If I understand you right, you're saying that only feature 1) is intentended to be a functional privacy feature. That does address the DNS problem I posted about, since feature 1) isn't affected by this. However, this is disappointing news compared to what neurorouting seemed to offer on the surface, and I think there's perhaps a communication problem going on here.

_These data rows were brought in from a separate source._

Relaxed point defects in K4GeSn3O6 (R3)

Each is one defect in a periodic cell, named by the atoms that it adds and removes. Nearby atoms may have rearranged, and its site needn't be the most stable one. Unless it was free, the lattice is the bulk crystal's, which may come from another functional.

One Sn vacancy (Ge4K16O24Sn11, charge -2), loosely relaxed in r2SCAN+rVV10:
55
Lattice="11.5472 0 0 5.7736 -10.0002 0 5.7736 -3.3334 -9.5549" pbc="T T T"
Ge 5.783 -3.367 -9.415
O 11.726 -11.704 -8.618
O 7.171 -4.279 -8.51
K 11.547 -6.671 -8.388
O 15.861 -4.067 -8.441
K 14.484 -11.767 -8.345
O 10.147 -9.023 -8.324
O 14.334 -6.672 -8.296
K 17.225 -6.657 -8.332
O 10.228 -4.245 -8.252
K 20.362 -11.561 -8.111
Sn 11.674 -10.043 -7.304
Sn 8.614 -4.974 -7.196
Sn 14.499 -4.964 -7.186
Ge 17.133 -9.946 -7.126
O 18.442 -10.924 -6.434
O 15.655 -10.67 -6.107
O 17.366 -8.319 -6.12
O 10.501 -10.891 -5.983
K 5.733 -3.281 -6.018
K 14.475 -8.22 -5.94
O 15.894 -5.68 -5.851
O 8.52 -3.377 -5.91
K 11.477 -3.225 -5.946
K 8.656 -8.96 -5.788
Sn 14.421 -11.643 -4.802
Sn 17.325 -6.764 -4.819
Ge 11.552 -6.676 -4.587
K 17.488 -10.121 -3.867
O 12.932 -7.592 -3.683
O 10.086 -7.349 -3.684
O 11.699 -5.005 -3.703
K 11.194 -10.076 -3.588
K 14.477 -5.118 -3.551
K 8.727 -4.914 -3.574
O 15.973 -7.613 -3.509
O 10.113 -2.385 -3.535
O 8.452 -9.884 -3.263
Sn 11.548 -3.374 -2.453
Sn 14.386 -8.335 -2.412
Sn 8.732 -8.199 -2.306
Ge 5.783 -3.336 -2.2
O 4.267 -4.065 -1.355
O 7.131 -4.246 -1.274
O 5.858 -1.701 -1.293
K 5.667 -6.661 -1.192
K 11.574 -6.642 -1.238
K 8.71 -1.758 -1.168
K 2.965 -1.531 -1.24
O 14.345 -6.727 -1.134
O 10.21 -4.199 -1.139
O 10.22 -8.969 -1.02
Sn 2.953 -4.998 -0.034
Sn 8.633 -4.966 -0.023
Sn 5.819 -0.074 -0.009

One Ge vacancy (Ge3K16O24Sn12, charge -2), loosely relaxed in r2SCAN+rVV10:
55
Lattice="11.5472 0 0 5.7736 -10.0002 0 5.7736 -3.3334 -9.5549" pbc="T T T"
O 11.778 -11.293 -8.461
K 14.308 -11.968 -8.396
K 20.526 -11.622 -8.402
K 11.547 -6.666 -8.422
K 17.119 -6.421 -8.393
O 7.426 -4.583 -8.445
O 15.435 -4.148 -8.439
O 10.005 -8.889 -8.226
O 14.255 -6.876 -8.241
O 10.39 -4.223 -8.22
Sn 11.539 -9.86 -7.147
Sn 8.793 -5.061 -7.126
Sn 14.311 -5.087 -7.14
Ge 17.322 -9.997 -7.026
K 5.778 -3.334 -6.735
O 18.699 -10.906 -6.116
O 15.85 -10.736 -6.11
O 17.415 -8.36 -6.103
O 10.208 -10.879 -5.878
K 8.677 -8.431 -5.915
K 14.514 -8.269 -5.93
O 15.873 -5.725 -5.876
O 8.565 -3.377 -5.893
K 11.457 -3.294 -5.915
Sn 14.47 -11.656 -4.854
Sn 20.183 -11.632 -4.853
Sn 17.309 -6.711 -4.851
Ge 11.541 -6.666 -4.575
K 17.327 -10.005 -3.737
O 12.937 -7.571 -3.674
O 11.65 -5.015 -3.658
K 11.444 -10.01 -3.562
O 10.062 -7.398 -3.645
K 14.493 -5.087 -3.568
K 8.707 -4.897 -3.571
O 8.531 -10.063 -3.51
O 16.009 -7.607 -3.502
O 10.113 -2.341 -3.5
Sn 8.71 -8.34 -2.412
Sn 14.397 -8.291 -2.417
Sn 11.525 -3.38 -2.42
Ge 5.772 -3.328 -2.202
O 7.127 -4.285 -1.312
O 4.271 -4.031 -1.305
O 5.914 -1.69 -1.289
K 11.549 -6.665 -1.218
O 10.128 -9.065 -1.124
O 14.352 -6.701 -1.139
K 5.649 -6.643 -1.13
O 10.181 -4.233 -1.135
K 8.704 -1.786 -1.117
K 2.969 -1.568 -1.121
Sn 2.879 -4.946 -0.053
Sn 8.608 -5.03 -0.047
Sn 5.832 -0.032 -0.041

One O vacancy (Ge4K16O23Sn12, charge -2, atomic moments summing to 0.9 μB), loosely relaxed in r2SCAN+rVV10:
Relaxed structures: TiV3O8

In TiV3O8, one V atom in 9 (site 1 of 3) was replaced by Al, Fe or Ta. All runs used one cell of 36 atoms, in which the atoms and the lattice relaxed.

TiV3O8 (P1), spin-polarized, relaxed in r2SCAN:
36
Lattice="1.8543 -3.6963 -6.1702 -4.1523 1.849 -6.1578 6.0048 5.5434 -0.0127" pbc="T T T"
O 0.099 0.001 -10.159
O 3.867 3.696 -10.066
V 1.825 -0.001 -9.733
O 2.265 1.847 -9.743
V 1.824 3.695 -9.733
V -1.782 0.001 -9.609
V 4.224 1.848 -9.622
O -1.58 0.001 -7.963
O 4.426 1.848 -7.975
O 1.699 -0.001 -7.934
O 1.698 3.696 -7.934
Ti 1.893 0 -6.177
Ti -4.113 1.849 -6.165
Ti 1.893 3.696 -6.177
O 3.951 0 -6.084
O -2.054 1.849 -6.071
V 4.314 1.848 -6.059
O 3.951 3.696 -6.084
V -1.691 0.001 -6.046
V -1.692 3.698 -6.046
O 2.275 -1.848 -5.784
O 2.275 1.848 -5.784
O 2.274 5.544 -5.785
O 6.099 1.847 -5.657
O 0.094 0 -5.645
O 0.093 3.696 -5.645
O 4.251 1.849 -4.001
O 4.25 5.545 -4.001
O 2.014 0 -3.895
O 2.013 3.696 -3.895
V -0.029 -0.001 -3.562
O 0.411 1.848 -3.573
O 6.417 3.695 -3.585
V 2.37 1.848 -3.451
O -0.155 0 -1.764
O 2.572 1.848 -1.805

TiV3O8 (started in P1), spin-polarized, relaxed in PBEsol (doubtful: it relaxed to a cell whose proportions differ from the given one's by over 8%):
{"group": "Cm", "cell": {"a": 11.939, "b": 3.705, "c": 6.375, "beta": 107.09}, "sites": [["O", "2a", 0.0553, 0, 0.2857], ["O", "2a", 0.0575, 0.5, 0.5842], ["O", "2a", 0.1352, 0, 0.9176], ["O", "2a", 0.248, 0, 0.6444], ["O", "2a", 0.3222, 0.5, 0.9815], ["O", "2a", 0.3321, 0, 0.2867], ["O", "2a", 0.4275, 0.5, 0.6269], ["O", "2a", 0.4537, 0, 0.9328], ["Ti", "2a", 0.4939, 0.5, 0.9982], ["V", "2a", 0.0916, 0, 0.5797], ["V", "2a", 0.2933, 0, 0.9887], ["V", "2a", 0.3898, 0, 0.5657]]}

Al substituting for V (site 1 of 3) in TiV3O8 (P1), 1 in 9, spin-polarized, relaxed in PBEsol (doubtful: it relaxed to a cell whose proportions differ from the given one's by over 8%):
36
Lattice="1.8479 -3.6787 -6.1069 -4.1208 1.8397 -6.0893 5.9682 5.5178 -0.018" pbc="T T T"
O 0.073 0.006 -10.042
O 3.898 3.662 -9.889
O 2.275 1.839 -9.704
V 1.816 -0.015 -9.611
V 4.265 1.853 -9.557
V 1.825 3.69 -9.623
V -1.758 -0.011 -9.502
O 4.411 1.827 -7.872
O 1.677 3.64 -7.855
O -1.567 -0.004 -7.836
O 1.668 0.038 -7.844
Ti 1.896 -0.003 -6.078
Ti 1.905 3.679 -6.094
V -1.687 0.011 -5.958
O 3.907 0.004 -5.998
O -2.02 1.841 -6.009
V 4.316 1.838 -6.03
V -1.672 3.679 -6.014
O 3.918 3.673 -6.027
O 2.271 -1.846 -5.716
O 2.269 1.841 -5.677
O 2.26 5.522 -5.726
O 6.059 1.83 -5.617
O 0.074 3.691 -5.601
O 0.082 -0.006 -5.531
O 4.203 1.837 -3.951
O 4.154 5.512 -3.986
O 1.995 -0.005 -3.8
O 2.029 3.698 -3.826
Al 0.022 -0.004 -3.596
O 0.403 1.881 -3.571
O 6.382 3.635 -3.591
V 2.359 1.845 -3.445
O -0.124 0.001 -1.792
O 2.545 1.859 -1.756
Ti 0.054 0.002 -0.104

Fe substituting for V (site 1 of 3) in TiV3O8 (P1), 1 in 9, spin-polarized, relaxed in r2SCAN:
36
Lattice="1.8839 -3.6696 -6.2149 -4.1748 1.826 -6.1833 6.0617 5.499 -0.0221" pbc="T T T"
O 0.158 0.009 -10.203
O 4.063 3.607 -10.092
O 2.376 1.836 -9.85
V 1.867 3.673 -9.828
V -1.709 -0.018 -9.655
V 1.892 0.009 -9.714
V 4.363 1.848 -9.667
O -1.532 0.003 -8.02
O 1.728 0.031 -7.992
O 4.543 1.823 -8.048
O 1.639 3.569 -7.99
Ti 1.868 3.656 -6.278
O 3.967 3.626 -6.182
V -1.729 -0.003 -6.071
Ti 1.892 -0.003 -6.136
O 3.97 0.019 -6.141
O -2.055 1.827 -6.1
V 4.341 1.83 -6.029
V -1.676 3.639 -6.035
O 2.293 5.489 -5.935
O 2.315 -1.837 -5.781
O 2.269 1.825 -5.794
O 0.088 -0.04 -5.725
O 6.155 1.824 -5.675
O 0.096 3.699 -5.651
O 4.252 1.851 -4.073
O 4.163 5.426 -4.1
O 2.088 -0.007 -3.935
O 2.045 3.71 -3.87
Fe -0.01 -0.005 -3.595
O 0.452 1.909 -3.633
O 6.555 3.571 -3.613
V 2.413 1.849 -3.443
O 2.61 1.838 -1.805
O -0.217 0.056 -1.75
Ti -0.005 0 -0.047

Fe substituting for V (site 1 of 3) in TiV3O8 (P1), 1 in 9, spin-polarized, relaxed in PBEsol (doubtful: it relaxed to a cell whose proportions differ from the given one's by over 8%):
36
Lattice="1.8674 -3.6875 -6.1213 -4.1347 1.8425 -6.0936 6.0043 5.5324 -0.027" pbc="T T T"
O 0.11 -0.002 -10.049
O 3.928 3.659 -9.923
O 2.303 1.838 -9.756
V -1.76 0.002 -9.551
V 1.84 0.001 -9.623
V 4.304 1.847 -9.566
V 1.85 3.684 -9.628
O -1.575 0.006 -7.866
O 1.727 0.041 -7.859
O 4.451 1.828 -7.894
O 1.714 3.613 -7.866
Ti 1.919 0.003 -6.076
Ti -4.075 1.847 -6.118
Ti 1.925 3.686 -6.096
V -1.681 0.001 -6.023
O 3.951 0.003 -6.027
O -2.039 1.846 -5.998
V 4.355 1.839 -6.016
V -1.662 3.689 -6.031
O 3.947 3.678 -6.046
O 2.284 5.526 -5.792
O 2.303 -1.838 -5.688
O 2.3 1.842 -5.674
O 0.079 -0.011 -5.629
O 6.09 1.84 -5.624
O 0.082 3.698 -5.635
O 4.24 1.852 -3.961
O 4.107 5.521 -4.02
O 2.13 0.001 -3.834
O 2.052 3.713 -3.843
O 0.437 1.939 -3.607
O 6.448 3.597 -3.61
Fe -0.019 0.001 -3.54
V 2.369 1.838 -3.463
O 2.538 1.851 -1.765
O -0.183 0.045 -1.716

Fe substituting for V (site 1 of 3) in TiV3O8 (P1), 1 in 9, spin-polarized, relaxed in HSE06:
36
Lattice="1.8826 -3.6645 -6.2242 -4.1872 1.8401 -6.207 6.0496 5.4823 -0.0192" pbc="T T T"
O 0.195 0.05 -10.192
O 4.026 3.581 -10.137
O 2.375 1.822 -9.87
V 1.857 3.667 -9.879
V -1.751 -0.02 -9.661
V 1.856 0.014 -9.702
V 4.345 1.832 -9.686
O -1.534 -0.012 -8.055
O 4.552 1.854 -8.108
O 1.728 0.049 -8.022
O 1.609 3.534 -8.033
Ti 1.837 3.643 -6.338
O 3.932 0.087 -6.189
O 3.937 3.612 -6.202
Ti 1.88 -0.005 -6.099
V -1.76 0.067 -6.067
O -2.059 1.764 -6.135
V 4.304 1.857 -5.988
V -1.668 3.718 -6.048
O 2.274 5.475 -5.997
O 2.339 -1.843 -5.8
O 2.24 1.825 -5.797
O 0.078 -0.062 -5.734
O 6.141 1.806 -5.681
O 0.129 3.683 -5.654
O 4.253 1.842 -4.091
O 4.136 5.427 -4.129
O 2.05 -0.013 -3.97
O 2.045 3.731 -3.835
Fe -0.01 -0.003 -3.604
O 0.431 1.944 -3.614
O 6.538 3.532 -3.601
V 2.391 1.859 -3.434
O 2.619 1.821 -1.835
O -0.215 0.055 -1.745
Ti 6.033 5.47 -0.074

Ta substituting for V (site 1 of 3) in TiV3O8 (P1), 1 in 9, spin-polarized, relaxed in r2SCAN:
36
Lattice="1.8702 -3.7238 -6.2128 -4.1792 1.8602 -6.1961 6.0508 5.5854 -0.0151" pbc="T T T"
Ti -2.281 -1.862 -12.323
O 0.126 -0.02 -10.246
O 3.902 3.704 -10.144
V 1.856 0.033 -9.82
O 2.268 1.86 -9.808
V 1.844 3.683 -9.795
V -1.737 -0.023 -9.686
V 4.219 1.85 -9.66
O -1.554 -0.021 -8.041
O 1.742 -0.014 -7.992
O 4.443 1.858 -8.024
O 1.711 3.712 -7.986
Ti 1.941 -0.002 -6.251
Ti 1.907 3.719 -6.232
V -1.728 -0.002 -6.12
O 3.965 -0.003 -6.124
O -2.084 1.854 -6.141
V 4.334 1.869 -6.084
V -1.695 3.716 -6.086
O 3.964 3.731 -6.143
O 2.271 5.588 -5.866
O 2.297 -1.863 -5.788
O 2.294 1.858 -5.837
O 0.1 -0.007 -5.694
O 6.136 1.87 -5.668
O 0.103 3.724 -5.682
O 4.207 5.585 -4.08
O 4.288 1.877 -4.036
O 2.07 0.006 -3.892
O 2.033 3.733 -3.931
Ta -0.023 0.001 -3.565
O 0.461 1.88 -3.599
O 6.508 3.705 -3.589
V 2.44 1.892 -3.471
O 2.622 1.884 -1.829
O -0.241 0.032 -1.695

Ta substituting for V (site 1 of 3) in TiV3O8 (P1), 1 in 9, spin-polarized, relaxed in PBEsol (doubtful: it relaxed to a cell whose proportions differ from the given one's by over 8%):
36
Lattice="1.8654 -3.7342 -6.1344 -4.1446 1.8672 -6.1117 6.01 5.6014 -0.0227" pbc="T T T"
Ti -2.214 -1.861 -12.148
O 0.113 -0.022 -10.083
O 3.907 3.714 -9.98
V 1.867 0.033 -9.699
O 2.238 1.862 -9.712
V 1.859 3.697 -9.692
V -1.704 -0.016 -9.614
V 4.183 1.854 -9.583
O -1.585 -0.006 -7.9
O 1.763 -0.006 -7.891
O 4.379 1.859 -7.898
O 1.738 3.717 -7.886
V -1.73 -0.004 -6.107
Ti 1.949 -0.001 -6.145
V 4.309 1.874 -6.059
V -1.664 3.737 -6.054
Ti 1.941 3.728 -6.141
O 3.963 -0.014 -6.026
O -2.07 1.878 -6.021
O 3.976 3.736 -6.048
O 2.272 5.6 -5.756
O 2.294 -1.863 -5.688
O 0.086 0.005 -5.652
O 2.303 1.863 -5.732
O 6.091 1.864 -5.61
O 0.1 3.729 -5.619
O 4.24 1.884 -3.974
O 4.155 5.606 -4.018
O 2.067 0.008 -3.836
O 2.053 3.746 -3.849
O 0.444 1.891 -3.581
O 6.439 3.715 -3.587
Ta -0.026 0.001 -3.542
V 2.439 1.895 -3.469
O 2.587 1.882 -1.772
O -0.224 0.033 -1.666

Regarding feature 2), the restoreprivacy.com neurorouting article, which is the first or second result for 'neurorouting' web searches and a strong proponent of your feature, remarks that "One of the biggest advantages with this feature is that it now gives all users a simple and powerful multi-hop configuration.". And it would be great if this were a true feature of neurorouting, since you only offer multi-hop through your proprietary software, which isn't available for all platforms and requires additional trust compared to the industry standard of using the open source openVPN client. Additionally, wouldn't activating neurorouting and multi-hop simultaneously like you suggest add (an) additional redundant node(s) to the connection, further slowing it down? Considering the above, and that neurorouting on it's own does hop across multiple PP nodes, it isn't clear to me at all why it should not be designed to also offer the usual multihop benefits - the only obstacle to this that I can see is the DNS problem outlined in my OP, which should be easy to address. It even strikes me that neurorouting offering multihop benefits would do a better job of preventing entry-exit analyses than ordinary multi-hop, since the exit node isn't stable across connection.

Feature 3) seems like another major selling point you're missing out on purely due to the DNS problem. If you read for example the WhoNix privacy article on separating contextual identities or not mixing modes of anonymity then you'll get why having separate external IPs across different connections is a big step forward from a privacy perspective. Or it would be, if the DNS server address wasn't the same for each of them, linking them despite the feature.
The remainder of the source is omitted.